**To do**
Please reproduce the data below exactly, from the first line to the last.

**Records for the task**
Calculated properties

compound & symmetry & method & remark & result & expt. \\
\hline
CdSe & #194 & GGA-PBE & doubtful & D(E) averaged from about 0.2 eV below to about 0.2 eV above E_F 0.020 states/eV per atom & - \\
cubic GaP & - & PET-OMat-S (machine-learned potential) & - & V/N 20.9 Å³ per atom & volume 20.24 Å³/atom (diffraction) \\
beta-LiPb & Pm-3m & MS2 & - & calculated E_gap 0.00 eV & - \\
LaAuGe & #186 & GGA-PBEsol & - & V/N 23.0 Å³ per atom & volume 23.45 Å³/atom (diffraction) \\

**Completed task**
Calculated properties

compound & symmetry & method & remark & result & expt. \\
\hline
CdSe & #194 & GGA-PBE & doubtful & D(E) averaged from about 0.2 eV below to about 0.2 eV above E_F 0.020 states/eV per atom & - \\
cubic GaP & - & PET-OMat-S (machine-learned potential) & - & V/N 20.9 Å³ per atom & volume 20.24 Å³/atom (diffraction) \\
beta-LiPb & Pm-3m & MS2 & - & calculated E_gap 0.00 eV & - \\
LaAuGe & #186 & GGA-PBEsol & - & V/N 23.0 Å³ per atom & volume 23.45 Å³/atom (diffraction) \\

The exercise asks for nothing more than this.